Sadie started work at the University of Southampton as the Outreach Leader in Astronomy in June 2011. Ths role involves co-ordination and management of all the astronomy outreach and public engagement activities from the Physics and Astronomy department. A large part of this role involves managing a team of undergraduate and PhD students who work with the astrodome aka #OurGreatestTeam. Sadie also organises Stargazing live events on campus, the SETI Cipher Challenge in July, Astrodome events in the local community and acts as a media correspondent on all things space related.

Sadie graduated with a PhD in Radio Astronomy from the University of Southampton in July 2012. Her research was an investigation of the radio emission from an active supermassive black hole at the centre of the galaxy NGC 4051. She used this data to determine if galaxy had a jet. 

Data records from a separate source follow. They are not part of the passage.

DFT results

When In$_3$P$_3$S$_3$Tl$_2$ [No. 6] is calculated with PET-OMat-S (machine-learned potential), the bulk modulus is 31 GPa.
We ran PBEsol+D3(BJ) on Al$_2$InP$_3$ [No. 182] (ε$_{biax}$ = -3.6% in the (10$\bar{1}$0) plane) and found that its DOS near E$_F$ (about ±0.4 eV) is 0.244 states/eV per atom, its elastic strain energy is 23.03 meV/atom and its ⟨σ$_∥$⟩ (tension positive) is -6.474 GPa.
We ran r2SCAN on SSe$_3$Zn$_4$ [No. 215] (under 2 GPa) and found that its direction-averaged lattice contribution to the thermal conductivity at 300 K is 16.91 W/(m·K) and its Tr(κ$_L$)/3 at 300 K with zero isotopic mass variance is 17.72 W/(m·K).
We ran HISS on Al$_2$Cr [No. 191] (remark: doubtful: the run may have ended in a false, metastable or unconverged electronic or spin state; without LO-TO splitting) and found that its ω$_{max}$(Γ) is 329 cm^-1.
We ran r2SCAN-L on Cu2SiS3 [Cmc21] (+0.75% biaxial strain in the (010) plane) and found that its cell volume per atom is 17.7 Å^3/atom.
We ran TPSS on GeInN$_2$Ta$_4$ [No. 187] (same cell size and shape as V$_4$InGeN$_2$) and found that its DOS near E$_F$ (about ±0.2 eV) is 0.375 states/eV per atom.
When BiIn3S2Te4 [R3m] is calculated with SG4, the DOS near E$_F$ (about ±0.2 eV) is 0.226 states/eV per atom.
We ran HSE06 on Ni$_2$RuZn$_3$ [No. 123] and found that its cell volume per atom is 12.3 Å^3/atom.
When Al$_3$Mg$_2$O$_8$Sc [No. 8] is calculated with DD-r2SCANH+SOC, the calculated direct band gap is 6.864 eV.
We ran PET-MAD-S 1.6 (machine-learned potential) on Cd$_4$STe$_4$Zn [No. 160] (remark: without LO-TO splitting) and found that its ω$_{max}$(Γ) is 268 cm^-1.
When Au$_2$InLaO$_4$ [No. 164] is calculated with SevenNet-0 (machine-learned potential), the Voigt–Reuss–Hill shear modulus is 14.84 GPa, the Young's modulus (Voigt–Reuss–Hill average) is 42.17 GPa, the C$_{11}$ is 112.7 GPa, the C$_{12}$ is 66.67 GPa, the C$_{13}$ is 70.30 GPa and the C$_{33}$ is 182.1 GPa.
When Bi$_2$HfO$_6$Pb [No. 146] is calculated with HSE06, the calculated energy gap is 3.37 eV.
We ran HSE12s on FeB-type HfSi (ε$_{biax}$ = +1% in the (100) plane) and found that its cell volume per atom is 17.2 Å^3/atom. When unstrained HfSi (Pnma) is measured, the volume is 16.97 Å³/atom (diffraction).
We ran M06-SX on BHN$_2$Sr$_2$ [No. 166] (same cell size and shape as Ba$_2$BN$_2$H) and found that its calculated energy gap is 3.48 eV.
When Cs3RbCu2P2 [Pm] (-3.6% biaxial strain in the (100) plane) is calculated with r2SCAN, the cell volume per atom is 31.6 Å^3/atom.
We ran PBEsol on AlNbPd$_2$ [No. 123] (under 4 GPa) (remark: without LO-TO splitting) and found that its ω$_{max}$(Γ) is 328 cm^-1.
We ran PBEsol on BiF$_6$Tl [No. 166] (remark: doubtful: two programs disagree under PBEsol) and found that its calculated direct band gap is 2.292 eV.
We ran HSE06 on F$_6$LiTiTl [No. 149] and found that its E$_{form}$ is -3.16 eV per atom.
When Ga$_3$InN$_4$ [No. 160] (+2.25% shear, axes [1$\bar{1}$00] and [11$\bar{2}$0]) is calculated with GFN1-xTB (tight binding) (remark: without LO-TO splitting), the ω$_{max}$(Γ) is 510 cm^-1.
When AlAsGa$_2$P$_2$ [No. 164] (same cell size and shape as In$_2$AlP$_2$As) is calculated with r2SCAN, the DOS near E$_F$ (about ±0.2 eV) is 0.448 states/eV per atom.
We ran HSE06 on Bi$_2$GeO$_5$ [No. 36] (+3% biaxial (001) strain at constant perpendicular cell length) and found that its calculated direct band gap is 3.824 eV. In experiments on Bi2GeO5 (orthorhombic, Cmc21), the optical gap is 3.35 eV (powder, nanostructure, from absorption edge near 370 nm, nanosheet microflowers, UV-vis diffuse reflectance).
We ran LDA on wurtzite CdS [No. 186] (ε$_{biax}$ = +1% in the (11$\bar{2}$0) plane) and found that its cell volume per atom is 24.3 Å^3/atom. When unstrained CdS (P63mc) is measured, the volume is 25.12 Å³/atom (diffraction).
When OV$_2$ [No. 164] is calculated with r2SCAN, the density is 6.280 g/cm³, the mean NN distance is 2.072 angstrom, the cell parameter a is 2.674 angstrom, the lattice parameter c is 5.032 angstrom and the mean bond length between the V site and its 3 nearest neighbours is 2.072 angstrom.
When IrNiSi [No. 131] is calculated with PBEsol, the calculated energy gap is 0.00 eV.
When SrCaBiI [R3m] is calculated with LAK, the E$_{form}$ is -1.33 eV per atom.
We ran N12 on InGa2Sb3 [P63mc] and found that its calculated energy gap is 0.00 eV.
We ran PBEsol on LaPt4Zn [Cmmm] and found that its E$_{form}$ is -0.81 eV per atom.
We ran PET-OMat-S+D3(BJ) (machine-learned potential) on AlBr$_2$I [No. 2] (under 2 GPa) (remark: without LO-TO splitting) and found that its ω$_{max}$(Γ) is 430 cm^-1.
We ran PET-OMat-S (machine-learned potential) on AsBa$_4$Br$_4$Cl [No. 71] and found that its polycrystalline transverse sound velocity is 1.584 km s⁻¹ and its Debye temperature Θ$_D$ from the average sound velocity is 152.4 K.
When SnSi2CGe2 [Imm2] is calculated with optB88-vdW, the softest optical mode frequency at q = 0 (negative if unstable) is 60.73 cm^-1.
When CdMgSe$_3$Zn [No. 1] is calculated with MACE-MPA-0 (machine-learned potential), the cell volume per atom is 26.9 Å^3/atom.
We ran PBEsol on Bi$_2$CeLi$_3$ [No. 164] (ε$_{biax}$ = -1.5% in the (10$\bar{1}$0) plane) (remark: without LO-TO splitting) and found that its ω$_{max}$(Γ) is 378 cm^-1.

Before coming to Southampton to do her PhD Sadie completed an MPhys in Astrophysics at Cardiff University. During her undergraduate studies she first discovered her love for all things outreach. This love was inspired primarily by working with the Faulkes Telescope team for her BSc and Masters projects and then from working at camps in America during the summers and doing weekend work in the planetarium at the local science discovery centre, Techniquest.

Publications

Carey, Max, Elcock, D., Saywell, J., Jones, S., Belal, M. and Freegarde, T. (2017) Velocimetry, cooling and rotation sensing by cold-atom matterwave interferometry. In Proceedings Quantum Information and Measurement (QIM) 2017: 5–7 April 2017, Paris, France. OSA. 3 pp . (In Press) (doi:10.1364/QIM.2017.QT5C.2).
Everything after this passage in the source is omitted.